The NPLs are mainly related to the corporate sector. In Italy, there is a large number of small-medium enterprises, and a significant proportion of them are micro-firms with less than ten employees. These suffered during the crisis of 2008, and some of them defaulted. Furthermore, there is a bigger concentration of NPLs in the southern regions.

There are both macro factors and banks’ specificities which contribute to the increase of NPLs. There is empirical evidence that a decrease in GDP growth and real estate prices, together with an appreciation of the euro have contributed in the past to the development of the phenomenon. Looking at banks’ specificities, the relevant factors were a decrease in profitability (ROE) and an increase in lending.

Finding A Solution

It is necessary to remove uncertainty, improve banks ability to deal with NPLs, strengthen supervision, give tax incentives to write-off NPLs from the balance sheet and create a market for restructuring NPLs.

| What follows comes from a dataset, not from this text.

16.866959], [7.598652, -0.602659, 17.236487], [1.818646, -0.666535, 17.223495], [7.537825, 5.129349, 17.21817], [6.104657, 0.786017, 19.206665], [9.048512, -2.196445, 19.20931], [6.158031, 6.611555, 19.294612], [9.105497, 3.719052, 19.179701], [9.108385, 6.57508, 19.189621], [5.883126, 2.782137, -0.006894], [7.636686, 5.109025, 21.252023], [4.705257, -0.694521, 21.257302], [8.780733, 5.693033, 0.01906], [5.869266, -0.135289, -0.001208], [7.370848, 4.173375, 2.075158], [4.379763, -1.608768, 2.03883], [4.413705, 1.296312, 2.021943], [7.340073, -1.595191, 2.037224], [4.442032, 7.180143, 2.035674], [8.804145, 5.69992, 4.064447], [5.857939, -0.159056, 4.025077], [11.684435, 5.626341, 4.092872], [5.899565, 5.603394, 4.07181], [2.868791, -0.067695, 4.243969], [8.501078, 5.005233, 14.711029], [4.981265, 0.387712, 14.760364], [7.223018, -1.454338, 14.721492], [9.604558, -3.073769, 14.748558], [6.11931, 6.73224, 15.085912], [10.504463, 5.350602, 12.646523], [7.024225, 0.687469, 12.836147], [6.381027, 4.813051, 12.774503], [2.926536, 0.06503, 12.732453], [5.164593, -1.630696, 12.729166], [6.703147, 2.717047, 10.697925], [6.112309, 6.825243, 10.563547], [8.315158, 5.033173, 10.73833], [4.874343, 0.440255, 10.578355], [7.220824, -1.243505, 10.773119], [2.945353, -0.025892, 8.321686], [5.310336, -1.623047, 8.640813], [10.424922, 5.369278, 8.98142], [6.933052, 0.738984, 8.590992], [6.206828, 5.181253, 8.046399], [4.861385, 1.050329, 6.319323], [7.106017, -1.054228, 6.365398], [3.242489, 8.674368, 6.774786], [7.167388, 7.09286, 6.055132], [8.842822, 4.978948, 6.706332], [4.667586, 6.753026, 6.045412]]}}], "run_times": ["r²SCAN equation of state in the DFT code (1 atoms): 14 s on 16 vCPUs (Intel Xeon).", "vibrations with the learned potential PET-OMat (108 atoms): 68 s on 16 vCPUs (Intel Xeon).", "search for sites, and vibrations, with the learned potential PET-OMat, 4 runs (96 to 108 atoms): 92 to 284 s each on 16 vCPUs (AMD EPYC).", "r²SCAN relaxation, 8 runs (96 to 108 atoms): 96 to 301 s each on 16 vCPUs (AMD EPYC, Intel Xeon).", "search for the boundary's structure with the learned potential PET-OMat, 3 runs (96 to 100 atoms): 54 to 71 s each on 16 vCPUs (AMD EPYC, Intel Xeon).", "r²SCAN relaxation, 8 runs (96 to 101 atoms): 101 to 299 s each on 60 vCPUs (AMD EPYC, Intel Xeon)."]}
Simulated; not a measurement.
{"formula": "Pd5Sn2", "space_group": "Cccm", "property": "relaxed structure and formation energy", "method": {"name": "r²SCAN", "program": "dft", "known_error": "On alloys and other crystals with few anions or none in our tests, it missed measured formation enthalpies by 0.05 eV per atom and volumes by 1.5% on average. Its competing phases and elements may have used any of our builds. Put on one zero, their energies agreed within 0.13 meV per atom in nine of ten, but about one magnetic run in fifty ended in another state."}, "notes": ["A learned potential took the relaxation's first steps, and DFT finished it. No distortion of lower symmetry was looked for, except any that an order of spins or orbitals brings, so the crystal may be unstable against one.", "The values with spin–orbit coupling rest on a further run, with no atom moved. All the others leave it out.", "The hull is built from a list of measured and predicted phases of these elements, in the same method. Most of those were relaxed by a learned potential and then loosely by DFT, which in a few left the potential's cell as it was.", "In our tests the cohesive energies of 22 transition metals missed by 0.4 eV per atom on average, and a compound carries its elements' errors in proportion.", "The states at the Fermi level are averaged over about 0.1 eV.", "A label such as Pd1 counts that element's sites, in the structure's order.", "The formation energy is relative to fcc Pd (ferromagnetic in r²SCAN, unlike the real metal; the moments lower that metal by about 10 meV per Pd atom) and grey Sn.", "r²SCAN puts grey tin, the reference for Sn, about 0.1 eV per atom too far below white tin, the metal (against the real difference in Mehl et al., arXiv:2010.07168). So a metal's formation energy can be about 0.1 eV too high for each Sn atom, as our fit to measured intermetallics also finds, with a wide scatter. That changes its energy above the hull only where elemental Sn is a competing phase."], "values": {"formation_energy_eV_per_atom": -0.469, "energy_above_hull_meV_per_atom": 43, "cohesive_energy_eV_per_atom": 4.33, "band_gap_eV": 0.0, "states_at_fermi_level_per_eV_per_atom": 0.37, "unenhanced_sommerfeld_coefficient_mJ_per_K2_per_mol_of_atoms": 0.87, "density_g_per_cm3": 10.86, "volume_Å3_per_atom": 16.8, "magnetic_order": "none", "formation_energy_with_spin_orbit_eV_per_atom": -0.463, "band_gap_with_spin_orbit_eV": 0.0, "states_at_fermi_level_with_spin_orbit_per_eV_per_atom": 0.37, "dimensions_of_bonding": 3, "is_polar": false, "nearest_neighbours_Å": {"Pd–Sn": 2.66}, "neighbours": {"Pd1": "4 Sn at 2.72 Å and 8 Pd (4 at 2.83, 2 at 2.84 and 2 at 2.89 Å) [cuboctahedron]", "Pd2": "4 Sn (2 at 2.76 and 2 at 2.86 Å) and 9 Pd (7 at 2.80 to 2.90 and 2 at 3.31 Å)", "Pd3": "4 Sn (1 at 2.66, 1 at 2.79 and 2 at 2.84 Å) and 6 Pd (2 at 2.80, 2 at 2.83 and 2 at 2.90 Å)", "Sn": "10 Pd at 2.66 to 2.86 Å"}, "shortest_distances_of_other_pairs_Å": {"Sn–Sn": 3.55}, "lowest_mixture_of_other_formulas": [{"formula": "Pd3Sn", "space_group": "Pm-3m", "share_of_atoms": 0.571, "formation_energy_eV_per_atom": -0.5, "structure_is_from": "the Materials Project"}, {"formula": "Pd2Sn", "space_group": "Pnma", "share_of_atoms": 0.429, "formation_energy_eV_per_atom": -0.528, "structure_is_from": "the Materials Project"}], "energy_above_that_mixture_meV_per_atom": 43}, "structure": {"cell": {"a": 6.537, "b": 12.68, "c": 5.676}, "sites": [["Pd", "4a", 0, 0, 0.25], ["Pd", "8h", 0, 0.2283, 0.25], ["Pd", "8l", 0.1897, 0.3914, 0], ["Sn", "8l", 0.2179, 0.6109, 0]], "relaxed_in": "r²SCAN", "before_relaxation": {"source": "a calculated one from the Alexandria database", "space_group": "Cccm", "cell": {"a": 6.603, "b": 12.719, "c": 5.757}, "sites": [["Pd", "4a", 0, 0, 0.25], ["Pd", "8h", 0, 0.2283, 0.25], ["Pd", "8l", 0.1935, 0.3902, 0], ["Sn", "8l", 0.2149, 0.6101, 0]]}}, "notes_on_the_results": {"notes": ["Another structure of this formula, one from Alexandria in space group Ibam, lies 26 meV per atom below the crystal. That structure has a formation energy of −0.495 eV per atom and 16.8 Å³ per atom, and is listed with 14 atoms in its primitive cell. On its own mesh of k-points, that structure's gap is zero in r²SCAN.", "No lower state came from starting with parallel spins."]}, "run_times": {"relaxation_and_ground_state": ["The learned potential PET-MAD, first guess at the structure, which DFT may not use (14 atoms): 22 s on 4 vCPUs (Intel Xeon).", "r²SCAN single point, 4 runs (14 atoms): from 28 s (48 k-points, spin-polarised) to 1.8 min (128 k-points, spin-polarised, light settings) on 4 vCPUs (Intel Xeon), summing to 4.1 min.", "r²SCAN single point (14 atoms, 420 k-points): 14 s on 16 vCPUs (Intel Xeon).", "r²SCAN relaxation (14 atoms, 160 k-points, 5 steps): 20 s on 16 vCPUs (Intel Xeon).", "r²SCAN single point with band energies (14 atoms, 200 k-points, bands at 166 k-points): 23 s on 16 vCPUs (Intel Xeon).", "r²SCAN single point with density of states (14 atoms, 90 k-points, 720-point k-mesh for the density of states): 16 s on 16 vCPUs (Intel Xeon).", "r²SCAN+SOC single point with density of states (14 atoms, 90 k-points, 720-point k-mesh for the density of states): 2.5 min on 16 vCPUs (Intel Xeon).", "Together these used 77 vCPU-minutes."]}}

The Italian government has developed some reforms in this direction. What is more, the Atlante fund was created by the largest Italian banks with a small contribution from the Cassa Depositi e Prestiti, a governmental institution. The aim of this fund is to recapitalise banks in trouble and be the lender of last resort for NPLs junior tranches. The GACS  was also created as a mechanism for the securitisation of NPLs in which the senior tranches are guaranteed by the government.

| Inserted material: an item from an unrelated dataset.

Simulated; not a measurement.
{"formula": "Mn3TeO6", "space_group": "R-3", "property": "lattice thermal conductivity", "of": {"temperature_K": 300}, "method": {"name": "the phonons' Boltzmann equation with three-phonon, four-phonon and isotope scattering but none by spins, and wave-like tunnelling between branches, on forces from r²SCAN+U", "program": "The DFT code, phono3py 4.13 and FourPhonon 1.3, with our own scripts for the force constants", "known_error": "In our test of r²SCAN near 300 K on 44 crystals that are bonded in three dimensions, it lay typically 13% above single crystals' measured values and 50% above polycrystals', and one in ten was off by a factor of 2. None of those was a metal or a magnet, or held hydrogen."}, "notes": ["The conductivity is a mean over directions, for the perfect lattice as it is at 0 K, whether or not that survives to this temperature.", "The force constants were fitted to the forces in 36 randomly displaced supercells, with Born charges found by perturbation theory with PBEsol+U, on the crystal as relaxed in that, with a U of 3.9 eV on Mn.", "The strongest bonds set the cubic forces' share, which says little of a loosely held atom.", "The carriers' medians are weighted by the heat that each mode carries, and that of the free path needn't be the product of the other two. These medians follow whichever modes still carry the heat, so more scattering can raise them.", "Branches are counted from the lowest at each wavevector.", "The phonons' mesh has 375 wavevectors, and a listed mode's share of the heat is that of all its equivalent wavevectors together. The modes nearest Γ also stand for the longer waves that the mesh misses, so their shares, and those of the lowest frequencies, depend on the mesh.", "Tunnelling between branches is in the conductivity, and is left out of the shares of the heat and of the medians.", "An element's sites are numbered in the order in which the structure lists them.", "The heat capacity and the diffusivity too are the vibrations' alone.", "Wavevectors q are in the reciprocal axes of the conventional cell.", "The values leave out spin–orbit coupling.", "The remaining notes are on the crystal's structure and ground state.", "In our tests on oxides of divalent Mn or Ni, the gap in r²SCAN with a U was mostly too narrow, by up to 1.8 eV.", "r²SCAN+U can choose the wrong magnetic order, or give one to a crystal that really has none."], "structure": {"cell": {"a": 8.885, "c": 10.714}, "sites": [["Mn", "18f", 0.0382, 0.264, 0.2134], ["Te", "3a", 0, 0, 0], ["Te", "3b", 0, 0, 0.5], ["O", "18f", 0.0265, 0.1831, 0.889], ["O", "18f", 0.0318, 0.1974, 0.403]], "relaxed_in": "r²SCAN+U (U = 1.7 eV on Mn)", "starting_structure": "a measured one from the Crystallography Open Database"}, "values": {"conductivity_W_per_m_K": 3.7, "conductivity_by_axis_W_per_m_K": {"a": 3.8, "b": 3.8, "c": 3.6}, "isotopically_pure_conductivity_W_per_m_K": 3.8, "conductivity_in_100_nm_grains_W_per_m_K": 2.8, "conductivity_by_axis_within_one_100_nm_grain_W_per_m_K": {"a": 2.9, "b": 2.9, "c": 2.7}, "frequency_below_which_heat_is_carried_in_100_nm_grains_cm-1": {"50%": 67, "90%": 169}, "percent_of_heat_by_the_lowest_three_branches_in_100_nm_grains": 76, "lattice_thermal_diffusivity_mm2_per_s": 1.4, "isochoric_heat_capacity_MJ_per_m3_K": 2.67, "heat_carriers": {"median_free_path_nm": 32, "median_speed_km_per_s": 3.0, "median_lifetime_ps": 8.4, "percent_of_heat_capacity_that_carries_half_the_heat": 0.69}, "frequency_below_which_heat_is_carried_cm-1": {"50%": 62, "90%": 139}, "percent_of_heat_by_frequency_cm-1": {"0 to 25": 6, "25 to 50": 26, "50 to 75": 35, "75 to 100": 15, "100 to 125": 6, "125 to 150": 3, "150 to 175": 2, "175 to 200": 1, "200 to 225": 1, "over 225": 4}, "percent_of_heat_by_branch": {"1": 24, "2": 36, "3": 22, "4": 4, "5": 2, "6": 1, "7 to 60": 11}, "modes_that_carry_the_most_heat": [{"branch": 2, "at": "q = (1/5, 0, 0)", "equivalent_wavevectors": 6, "frequency_cm-1": 31, "speed_km_per_s": 3.5, "lifetime_ps": 38, "percent_of_heat": 7.8}, {"branch": 3, "at": "q = (1/5, 0, 0)", "equivalent_wavevectors": 6, "frequency_cm-1": 54, "speed_km_per_s": 6.0, "lifetime_ps": 10, "percent_of_heat": 6.0}, {"branch": 3, "at": "q = (0, 1/5, 1/5)", "equivalent_wavevectors": 6, "frequency_cm-1": 65, "speed_km_per_s": 5.9, "lifetime_ps": 8.8, "percent_of_heat": 4.0}, {"branch": 1, "at": "q = (1/5, 0, 1/5)", "equivalent_wavevectors": 6, "frequency_cm-1": 32, "speed_km_per_s": 3.0, "lifetime_ps": 25, "percent_of_heat": 3.0}, {"branch": 3, "at": "q = (1/5, 0, 1/5)", "equivalent_wavevectors": 6, "frequency_cm-1": 65, "speed_km_per_s": 5.8, "lifetime_ps": 6.3, "percent_of_heat": 2.8}, {"branch": 2, "at": "q = (1/5, 0, 1/5)", "equivalent_wavevectors": 6, "frequency_cm-1": 34, "speed_km_per_s": 3.5, "lifetime_ps": 17, "percent_of_heat": 2.8}, {"branch": 1, "at": "q = (0, 0, 1/5)", "equivalent_wavevectors": 2, "frequency_cm-1": 20, "speed_km_per_s": 3.2, "lifetime_ps": 56, "percent_of_heat": 2.2}, {"branch": 2, "at": "q = (0, 0, 1/5)", "equivalent_wavevectors": 2, "frequency_cm-1": 20, "speed_km_per_s": 3.2, "lifetime_ps": 56, "percent_of_heat": 2.2}], "heat_capacity_weighted_anharmonic_linewidth_percent_of_frequency": 3.2, "cubic_forces_at_classical_thermal_displacements_percent_of_harmonic": 15, "four_phonon_percent_of_heat_carrying_phonons_scattering": 8, "tunnelling_percent_of_conductivity": 13}, "ground_state": {"method": "r²SCAN+U", "program": "dft", "energy_above_hull_meV_per_atom": 9, "magnetic_order": "antiferromagnetic"}, "notes_on_the_results": {"notes": ["The forces are those of the antiferromagnetic state that was calculated, at 0 K. Its spins then have less symmetry than the crystal, so the fit averages the force constants over their domains, and misses the harmonic forces by 0.5%. Heat that the spins carry is left out, and so is their scattering of phonons. That scattering would lower the lattice's part, above all where the spins are disordered. In our test at 300 K, MnF₂, MnO and MnTe, and NiO and Fe₂O₃ with a U, came out at 0.7 to 1.4 times their measured conductivities, but Cr₂O₃ at 3.4 times.", "The conductivity would be 8% higher without four-phonon scattering, and 1% lower in the relaxation-time approximation.", "Our own correction for the longest sound waves, which phono3py's mesh samples poorly, gives 14% of the conductivity.", "The grains' walls are taken to scatter every phonon. The conductivity in grains includes 0.48 W/(m K) of tunnelling, which was calculated again with the walls' scattering added to the modes' widths. The values by axis within one grain include tunnelling.", "Tunnelling isn't calculated again for the mean values without four-phonon scattering and with one isotope of each element, but is held at 0.48 W/(m K).", "By the fitted force constants, the lowest optical mode at Γ is 117 cm⁻¹, with 47% of its kinetic energy on Mn, 39% on Te (23% on Te1 and 16% on Te2) and 14% on O; and the lowest mode of the waves that double the cell, at q = (1/2, 0, 1/2), is 73 cm⁻¹, with 50% of its kinetic energy on Mn, 31% on Te (31% on Te2) and 19% on O (15% on O2). A mode can be low because its atoms are heavy, so these shares needn't show which atom is held most loosely.", "A separate calculation of its harmonic spectrum, by frozen waves, found no imaginary mode at its own wavevectors."]}, "run_times": {"this_property": ["Drawing of randomly displaced supercells: 3 s on 4 vCPUs (Intel Xeon).", "r²SCAN+U single point, 40 runs (spin-polarised): from 62 s (160 atoms, 3 k-points) to 4.8 min (200 atoms, 8 k-points) on 16 vCPUs (AMD EPYC), summing to 84 min.", "PBEsol+U single point (40 atoms, 18 k-points, spin-polarised): 21 s on 4 vCPUs (AMD EPYC).", "PBEsol+U single point (40 atoms, 72 k-points, spin-polarised): 4 s on one H100 GPU.", "PBEsol+U relaxation (40 atoms, 18 k-points, spin-polarised, 5 steps): 35 s on 4 vCPUs (AMD EPYC).", "PBEsol+U single point with band energies (40 atoms, 72 k-points, bands at 68 k-points, spin-polarised): 48 s on 16 vCPUs (AMD EPYC).", "PBEsol+U single point with band energies (40 atoms, 72 k-points, bands at 8 k-points, spin-polarised): 2.9 min on 4 vCPUs (Intel Xeon Platinum 8259CL).", "PBEsol+U DFPT permittivity and Born charges with their ground state (40 atoms, 50 k-points, 72-point k-mesh for the field's response in a reduced basis, spin-polarised): 16 min on 32 vCPUs (AMD EPYC).", "phono3py and FourPhonon, phonon Boltzmann transport with three-phonon scattering and randomly sampled four-phonon processes, after a fit of force constants to given forces (20 atoms, 375 three-phonon q-points): 7.8 min on 16 vCPUs (AMD EPYC).", "Together these used 33 vCPU-hours and 4 s of an H100."]}}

From a legal point of view, there are two possible directions: the enforcement method and the contractual approach. It is clear that the first one supports the second one. If the tranches are the guarantee, it is easiest to sell them in the market even if the market price does not change. That is the logic behind the GACS.

Conclusion

NPLs are negatively affecting the Italian banking sector. A significant number of reforms have been introduced in order to give banks incentives to write-off NPLs from their balance sheets and to form a market for them. Some legal reforms were taken as well to decrease the bureaucracy time. However, all these measures will not solve the problem, only somewhat reduce it. Therefore, stronger aids and reforms will have to be introduced to help the banking sector become stronger.